Strong, feisty woman? You tell me. Those qualities show up more when she's settling accounts with enemies, which she does with a relish that may explain her support for Richard Nixon. Out comes the old story about Rex Harrison's role in Carole Landis's death. (The gossip is that it was a suicide pact that only Landis bothered to go through with.) Walt Disney gets thumped not for his anti-Semitism or other celebrated flaws, but for billing her second to Hayley Mills in The Parent Trap. Jimmy Stewart was a good actor, but not a generous one, and he saw to it that one of her best scenes was written out of The Rare Breed. Later on, O'Hara had a happy marriage to pilot Charlie Blair that ended with his death in a plane crash. The NTSA ruled it was pilot error. Would it surprise you to learn that she thinks it was a conspiracy linked to hubby's CIA activity?

Ordinarily it gladdens me to see frank talk about gay life in Hollywood, as this is the post-Stonewall era, and if your favorite star was or is gay you need to drag yourself into the 21st century and freaking well get over it. Tis Herself has an unpleasant pattern, though: The people who treated O'Hara badly were gay. That means John Ford, second husband Will Price, and Peter Lawford and Richard Boone. O'Hara says she rescued those last two from some bad publicity Down Under when they were caught in a brothel full of beautiful boys.

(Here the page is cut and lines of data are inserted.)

First-principles data

r²SCAN+SOC gives Sb2Se3 [Fdd2] (remark: The undoped crystal's own electrons and holes change the coefficient by 10 μV/K or more up to 10¹⁸ per cm³ at 300 K, up to 10¹⁹ at 600 K and up to 10²⁰ at 900 K, and the second set's often at heavier doping and lower temperature too. Those values, of which some even have their sign reversed, hang on the gap, and on giving electrons and holes the same relaxation time. r2SCAN usually makes a gap too narrow. HSE06 gives these bands a gap of 0.39 eV) an intrinsic carrier concentration at 300 K of 9.1e+16 per cm³, an intrinsic carrier concentration at 600 K of 2.7e+18 per cm³ and an intrinsic carrier concentration at 900 K of 1.5e+19 per cm³.
r²SCAN+SOC gives La4N2Te2Se [C2/m] (remark: The undoped crystal's own electrons and holes change the coefficient by 10 μV/K or more up to 10¹⁸ per cm³ at 900 K, and the second set's often at heavier doping and lower temperature too. Those values hang on the gap, and on giving electrons and holes the same relaxation time. r2SCAN usually makes a gap too narrow. HSE06 gives these bands a gap of 1.21 eV) an intrinsic carrier concentration at 600 K of 1.9e+16 per cm³ and an intrinsic carrier concentration at 900 K of 7.2e+17 per cm³.
r²SCAN+SOC predicts that Sr4Bi2O [I4mm] (remark: The undoped crystal's own electrons and holes change the coefficient by 10 μV/K or more up to 10¹⁸ per cm³ at 900 K, and the second set's often at heavier doping and lower temperature too. Those values hang on the gap, and on giving electrons and holes the same relaxation time. r2SCAN usually makes a gap too narrow. HSE06 gives these bands a gap of 0.88 eV) has an intrinsic carrier concentration at 600 K of 1.1e+16 per cm³ and an intrinsic carrier concentration at 900 K of 2.8e+17 per cm³.
r²SCAN+SOC predicts that Sc2Se2Te [Immm, #71] (remark: The undoped crystal's own electrons and holes change the coefficient by 10 μV/K or more up to 10¹⁸ per cm³ at 900 K, and the second set's often at heavier doping and lower temperature too. Those values hang on the gap, and on giving electrons and holes the same relaxation time. r2SCAN usually makes a gap too narrow. HSE06 gives these bands a gap of 1.16 eV) has an intrinsic carrier concentration at 600 K of 2.4e+16 per cm³ and an intrinsic carrier concentration at 900 K of 6.7e+17 per cm³.
HSE06+SOC gives Ba8Bi4H2O [I4/mmm] an intrinsic carrier concentration at 300 K of 4.7e+14 per cm³, an intrinsic carrier concentration at 600 K of 1.3e+17 per cm³ and an intrinsic carrier concentration at 900 K of 1.4e+18 per cm³.
r²SCAN+SOC gives PdSe2 [C2/c] (remark: The undoped crystal's own electrons and holes change the coefficient by 10 μV/K or more up to 10¹⁹ per cm³ at 300 K, up to 10²⁰ at 600 K and up to 10²¹ at 900 K, and the second set's often at heavier doping and lower temperature too. Those values, of which some even have their sign reversed, hang on the gap, and on giving electrons and holes the same relaxation time. r2SCAN usually makes a gap too narrow. HSE06 gives these bands a gap of 0.71 eV) an intrinsic carrier concentration at 300 K of 2.6e+18 per cm³, an intrinsic carrier concentration at 600 K of 3.5e+19 per cm³ and an intrinsic carrier concentration at 900 K of 1.1e+20 per cm³.
r²SCAN+SOC gives BiScTe3 [R3m] (remark: The undoped crystal's own electrons and holes change the coefficient by 10 μV/K or more up to 10¹⁹ per cm³ at 300 K, up to 10¹⁹ at 600 K and up to 10²⁰ at 900 K, and the second set's often at heavier doping and lower temperature too. Those values hang on the gap, and on giving electrons and holes the same relaxation time. r2SCAN usually makes a gap too narrow. HSE06 gives these bands a gap of 0.03 eV) an intrinsic carrier concentration at 300 K of 2.2e+18 per cm³, an intrinsic carrier concentration at 600 K of 1e+19 per cm³ and an intrinsic carrier concentration at 900 K of 2.6e+19 per cm³.
HSE06+SOC predicts that TlI-type SSn has an intrinsic carrier concentration at 300 K of 1.1e+14 per cm³, an intrinsic carrier concentration at 600 K of 7e+16 per cm³ and an intrinsic carrier concentration at 900 K of 8.5e+17 per cm³.
r²SCAN+SOC predicts that CuAuS4 [P2/c] (remark: The undoped crystal's own electrons and holes change the coefficient by 10 μV/K or more up to 10¹⁸ per cm³ at 300 K, up to 10¹⁹ at 600 K and up to 10²⁰ at 900 K, and the second set's often at heavier doping and lower temperature too. Those values, of which some even have their sign reversed, hang on the gap, and on giving electrons and holes the same relaxation time. r2SCAN usually makes a gap too narrow. HSE06 gives these bands a gap of 0.71 eV) has an intrinsic carrier concentration at 300 K of 3.7e+17 per cm³, an intrinsic carrier concentration at 600 K of 1e+19 per cm³ and an intrinsic carrier concentration at 900 K of 4.5e+19 per cm³.
HSE06+SOC predicts that BaMgSi [Pnma] has an intrinsic carrier concentration at 300 K of 2.1e+16 per cm³, an intrinsic carrier concentration at 600 K of 2.1e+18 per cm³ and an intrinsic carrier concentration at 900 K of 1.3e+19 per cm³.
r²SCAN+SOC gives S3Sb4 [R-3m, #166] (remark: The undoped crystal's own electrons and holes change the coefficient by 10 μV/K or more up to 10²⁰ per cm³ at 300 K, up to 10²¹ at 600 K and up to 10²¹ at 900 K, and the second set's often at heavier doping and lower temperature too. Those values, of which some even have their sign reversed, hang on the overlap, and on giving electrons and holes the same relaxation time. r2SCAN can close a real gap. HSE06 gives these bands no gap) an intrinsic carrier concentration at 300 K of 2.5e+20 per cm³, an intrinsic carrier concentration at 600 K of 2.6e+20 per cm³ and an intrinsic carrier concentration at 900 K of 2.9e+20 per cm³.
r²SCAN+SOC gives Cd2MgO3 [P-3m1, #164] (remark: The undoped crystal's own electrons and holes change the coefficient by 10 μV/K or more up to 10¹⁸ per cm³ at 900 K, and the second set's often at heavier doping and lower temperature too. Those values hang on the gap, and on giving electrons and holes the same relaxation time. r2SCAN usually makes a gap too narrow. HSE06 gives these bands a gap of 2.08 eV) an intrinsic carrier concentration at 900 K of 7.4e+16 per cm³.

{"compound": "BaCaSn", "space_group": "Pnma", "method": "PET-MAD-S 1.6 (machine-learned potential)", "energy of formation [eV per atom]": -0.8}
{"compound": "CsRbZn2P2", "space_group": "P-3m1", "method": "r2SCAN+D3(BJ)-ATM", "energy of formation [eV per atom]": -0.5}
{"compound": "U2Ni2Sn", "space_group": "P4/mbm", "method": "LDA", "remark": "doubtful: it includes the strain energy of another functional's geometry", "energy of formation [eV per atom]": -0.1}
{"compound": "WIr8", "space_group": "I4/mmm", "method": "HSE06", "remark": "doubtful: it includes the strain energy of another functional's geometry", "energy of formation [eV per atom]": -0.2}
{"compound": "MgCd2Zn2S5", "space_group": "Cm", "method": "r2SCAN", "energy of formation [eV per atom]": -1.0}
{"compound": "TiSn2Se6", "space_group": "C2/m", "method": "r2SCAN+D3(BJ)", "energy of formation [eV per atom]": -0.7}
{"compound": "Sr2TaNbO6", "space_group": "Fm-3m", "method": "PBEsol", "energy of formation [eV per atom]": -2.9}
{"compound": "BaSr3Ir8Cu2Sb6", "space_group": "Fmm2", "method": "PBEsol", "energy of formation [eV per atom]": -0.4}
{"compound": "Ti3Co2IrRh3Al3", "space_group": "Imm2", "method": "r2SCAN", "energy of formation [eV per atom]": -0.9}
{"compound": "Ca2La2InSnGe4", "space_group": "P2/m", "method": "HSE06", "remark": "doubtful: it includes the strain energy of another functional's geometry", "energy of formation [eV per atom]": -0.7}
{"compound": "Hf2Zr2Ta3NbSn4", "space_group": "C2", "method": "PET-OMat-S (machine-learned potential)", "energy of formation [eV per atom]": -0.3}
{"compound": "Ni3AgSn2Sb", "space_group": "Cm", "method": "r2SCAN", "energy of formation [eV per atom]": -0.1}
{"compound": "Nb2Fe3Al", "space_group": "P63/mmc", "method": "rev-vdW-DF2", "remark": "doubtful: it includes the strain energy of another functional's geometry", "energy of formation [eV per atom]": -0.3}
{"compound": "YPtNi", "space_group": "P-62m", "method": "PBEsol", "energy of formation [eV per atom]": -0.8}
{"compound": "RhPdNiAl", "space_group": "F-43m", "method": "HSE06", "remark": "doubtful: it includes the strain energy of another functional's geometry", "energy of formation [eV per atom]": -0.7}
{"compound": "Mg3Au2Ag2", "space_group": "R-3m", "method": "r2SCAN+SOC", "remark": "doubtful: it includes the strain energy of another functional's geometry", "energy of formation [eV per atom]": -0.4}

But Tyrone Power? He spoke to her often about the kids he wanted to have. Roddy McDowall? No mention of his love life. Charles Laughton? He wanted kids too. When Elsa Lanchester wrote they didn't have any because Laughton was gay, O'Hara says that was "rubbish...whether or not Laughton was homosexual." Lanchester couldn't get pregnant due to a botched abortion.

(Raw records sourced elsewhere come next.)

Calculated properties

| compound | space group | system | lab value | functional | remark | result |
|---|---|---|---|---|---|---|
| Mg6TeS5 | Cm, No. 8 | - | - | DFT (PBEsol) | doubtful | directional harmonic mean hole mass ⟨1/m_h*⟩⁻¹ 0.955 m_e |
| Sr2Fe2OSe2F2 | I4/mmm, No. 139 | - | - | PBEsol+DMFT | - | maximum long-time d-shell magnetic moment in the paramagnetic phase 3.808 μ_B; largest instantaneous d-shell magnetic moment 3.835 μ_B |
| SrHfSb | I4/mmm, No. 139 | - | - | r2SCAN meta-GGA | - | mass density 7.330 g/cm3; nearest-neighbor distance averaged over all atoms 3.125 Å; unit cell dimension a 4.450 Å; cell length c 17.75 Å; average distance from the Hf site to its 8 nearest neighbors 3.094 Å |
| Cs2LiAlCl6 | P-3m1, No. 164 | - | - | DFT (PBEsol) | - | lowest zone-center optical phonon frequency (negative if imaginary) 37.95 cm-1; one-third of the trace of the high-frequency dielectric tensor 2.895; long-wavelength refractive index n_∞ averaged over polarisation directions 1.702; birefringence Δn (n_e − n_o) -0.001 |
| La3AlO | Pm-3m, No. 221 | shear strain of +2.25% between the [110] and [001] directions | - | PET-MAD-S 1.6 (machine-learned potential) | without LO-TO splitting | highest Γ-point phonon frequency 324 cm-1 |
| Mg3Zn3Se4Te2 | P3m1 | - | - | PET-OMat-S (machine-learned potential) | - | shear modulus (VRH average) 18.39 GPa; aggregate Young's modulus Y (VRH) 48.51 GPa; stiffness matrix element C11 75.74 GPa; stiffness matrix element C12 32.72 GPa; stiffness matrix element C13 26.82 GPa; stiffness matrix element C33 77.33 GPa |
| IrPSe | Pmn21, No. 31 | - | - | r2SCAN meta-GGA | - | electron band mass 0.54 m_e |
| K2NaLiSSe | Pmm2, No. 25 | biaxial ε_∥ = +0.5%, (100) plane | - | DFT (PBEsol) | - | static dielectric constant κ 11 |
| TaCuAl | Imma, No. 74 | - | - | LAK | doubtful: it includes the strain energy of another functional's geometry | formation energy per atom -0.3 eV atom⁻¹ |
| Mo2Co3Ni | P-6m2, No. 187 | - | - | r2SCAN-L | doubtful: it includes the strain energy of another functional's geometry | formation energy per atom 0.2 eV atom⁻¹ |
| Sr2CuO3 | Immm, No. 71 | +2% [001] uniaxial strain | - | MS1 | - | average DOS within approximately ±0.2 eV of the Fermi level 0.120 states/eV per atom; energy relative to the unstrained structure 2.374 meV atom⁻¹; uniaxial tensile stress (negative in compression) 2.809 GPa |
| WIr4Al3 | P4/mmm, No. 123 | - | - | r2SCAN meta-GGA | - | mean atomic volume 14 A^3/atom |
| Ag2ZnSiSe2S2 | C2 | - | - | DFT (PBEsol) | - | mean atomic volume 22 A^3/atom |
| GaAl2PAs2 | I-4m2, No. 119 | +2% [001] uniaxial strain | - | r2SCAN meta-GGA | without LO-TO splitting | highest Γ-point phonon frequency 422 cm-1 |
| TaRhAl | Imma | - | - | DFT-LDA | - | average DOS within approximately ±0.2 eV of the Fermi level 0.997 states/eV per atom |
| Ir2CoAl3 | P4/mmm, No. 123 | - | - | DFT (PBEsol) | - | formation energy per atom -0.8 eV atom⁻¹ |
| AlB2 | P6/mmm, No. 191 | +2.4% [11-20] uniaxial strain | - | DFT (PBEsol) | - | lowest zone-center optical phonon frequency (negative if imaginary) 269.6 cm-1 |
| Ce3AlN | Pm-3m, No. 221 | - | - | r2SCAN meta-GGA | doubtful | lowest zone-center optical phonon frequency (negative if imaginary) 92.38 cm-1 |
| La2Zr2O5S2 | I4/mmm, No. 139 | at 6 GPa | - | DFT (PBEsol) | without LO-TO splitting | highest Γ-point phonon frequency 870 cm-1 |
| SrPdRuGe2 | F222, No. 22 | - | - | HSE06 hybrid DFT | - | average DOS within approximately ±0.4 eV of the Fermi level 0.260 states/eV per atom |
| Na2CdSSe | Cm, No. 8 | - | - | r2SCAN meta-GGA | - | calculated bandgap energy 1.4 eV |
| TiNb3C4 | Pm-3m, No. 221 | - | - | DFT (PBEsol) | - | lowest zone-center optical phonon frequency (negative if imaginary) 218.9 cm-1 |
| SnSi4C | Imm2, No. 44 | at 4 GPa | - | DFT (PBEsol) | - | lowest zone-center optical phonon frequency (negative if imaginary) 77.00 cm-1 |
| Rb2Ca2H4ClF | I4/mmm, No. 139 | - | - | SG4 | - | electron band mass 0.51 m_e |
| AlGaSeS | Pm, No. 6 | - | - | rVV10 | - | directional harmonic mean hole mass ⟨1/m_h*⟩⁻¹ 0.335 m_e; shear modulus (VRH average) 17.67 GPa; aggregate Young's modulus Y (VRH) 44.97 GPa; max. Γ phonon freq. (computed cell) 408.3 cm-1; Ga2SeS–Al2SeS mixing energy (P2/m endmembers as reference) -22.97 meV atom⁻¹; isotropic Poisson ratio (VRH) 0.272 |
| Ga5Al2SbAs6 | R3m, No. 160 | +2% [11-20] uniaxial strain | - | DFT (PBEsol) | - | lowest zone-center optical phonon frequency (negative if imaginary) 30.94 cm-1 |
| 1T-SnSe2 | - | - | volume = 25.73 Å³/atom (diffraction) | HSE06+D3 | - | mean atomic volume 27 A^3/atom |
| Sr2WAlO6 | Fm-3m, No. 225 | - | - | HSE06 hybrid DFT | - | bulk modulus K 193 GPa |
| K2SrSnTe4 | I-42m, No. 121 | +0.75% [100] uniaxial strain | - | r2SCAN meta-GGA | - | mean atomic volume 37 A^3/atom |
| Ca2Zn2SiGa | P-6m2 | - | - | SG4 | - | formation energy per atom -0.4 eV atom⁻¹ |
| TaNbC | P31m, No. 157 | - | - | r2SCAN meta-GGA | - | resistivity ρ at 300 K 35 μΩ-cm |
| TaNiAl | Imma, No. 74 | - | - | HSE06 hybrid DFT | - | calculated bandgap energy 0.0 eV |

O'Hara has nothing but praise for Laughton, who started her career by casting her in Jamaica Inn. She describes Laughton, in full Quasimodo costume, reciting the Gettysburg Address on the set of Hunchback of Notre Dame the day Germany invaded Poland. I'm not saying I don't believe her, but wasn't that scene in Ruggles of Red Gap? Still, O'Hara's loyalty to Laughton, and clear-eyed observations about his talent, make you love her as you did in her movies. There isn't enough of that in this book.

When you're done with a star's memoirs, no matter what warts were revealed, you can always go back to the pictures. The Siren wants to go back to a shot of O'Hara in Hunchback. As she is carried off by celebrating Parisians, she turns to look up at Quasimodo for the last time. In that instant, she will always be beautiful, always be kindhearted, always be sympathetic.